[intel-sgx-kernel-dev,v4,5/8] intel_sgx: freeze VMAs after EPC pages have been added
diff mbox

Message ID 37306EFA9975BE469F115FDE982C075B9B695ABE@ORSMSX108.amr.corp.intel.com
State New
Headers show

Commit Message

Sean Christopherson Dec. 2, 2016, 9:23 p.m.
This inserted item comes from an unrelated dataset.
DFT results

amorphous SiO2 bearing 4.1 silicon-bound CH3 groups per square nanometer, N atom (in a molecule with no bond to the surface; bonded to 2 C and Sn; one of 4 alike) of intact adsorbed Sn(NMe2)4, at a coverage of 0.69/nm² | HSE06 ΔSCF on r2SCAN+rVV10 geometries (remark: not checked against measurements; one small patch, and a learned potential made the glass) | shift in N 1s binding energy from that of N bonded to 2 C and Sn in tetrakis(dimethylamido)tin(IV) vapour -0.61 eV
H2O2-mediated oxidation of the Si–Si bond of SiH(GeH3)(SiH3)-SiH3 (a molecular model of SiGe) in water, 1 M etchant, +3 explicit H2O, multi-step oxidation | r2SCAN-D4/SMD//B3LYP-D4 (remark: this method missed its lab check; the change with temperature is unreliable) | base-10 logarithm of the per-bond Eyring rate in s⁻¹ at 80 °C and an etchant concentration of 1 mol L⁻¹ -2.0
adsorbed AlI(CH3CH(CH2)CH3)2 on the aluminum-terminated (110) surface of Al3Ti | r2SCAN+rVV10//rev-vdW-DF2 (remark: the same calculation in rev-vdW-DF2 missed its lab check on binding energies; some starts fell apart, so it may be short-lived) | G_ads (harmonic), 10 Pa, 200 °C -0.10 eV | G_ads (harmonic), 10 Pa, 300 °C 0.20 eV | G_ads (harmonic), 10 Pa, 400 °C 0.50 eV
reaction Si2H6* → SiH3SiH2* + H* on Si-terminated ZrSi2(021) (axes c < a < b) | harmonic transition-state theory on r2SCAN+rVV10//rev-vdW-DF2 (remark: the same calculation in rev-vdW-DF2 missed its lab check on barriers; a pose with a barely broken bond is lower) | decadic logarithm of the forward rate coefficient in s⁻¹ at 200 °C 12.0 | decadic logarithm of the forward rate coefficient in s⁻¹ at 300 °C 12.0 | decadic logarithm of the forward rate coefficient in s⁻¹ at 400 °C 12.1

UTC
Jarkko Sakkinen <jarkko.sakkinen@linux.intel.com> wrote:
> > Below is my suggested version of sgx_vma_open/sgx_vma_close to 
> > eliminate the calls to sgx_invalidate.  I think it makes sense to 
> > remove sgx_invalidate from sgx_vma_open as well as sgx_vma_close to 
> > keep "invalidate" behavior consistent between the two functions, and 
> > within sgx_vma_open itself, i.e. jump to out_fork like the other 
> > failing cases.  This also saves us from grabbing an unnecessary 
> > reference to the encl and results in an early return in the subsequent 
> > sgx_vma_close since vma->vm_private_data is null.
> 
> Is the difference to above is that you set the flag instead of calling
> sgx_invalidate()? Are there other differences?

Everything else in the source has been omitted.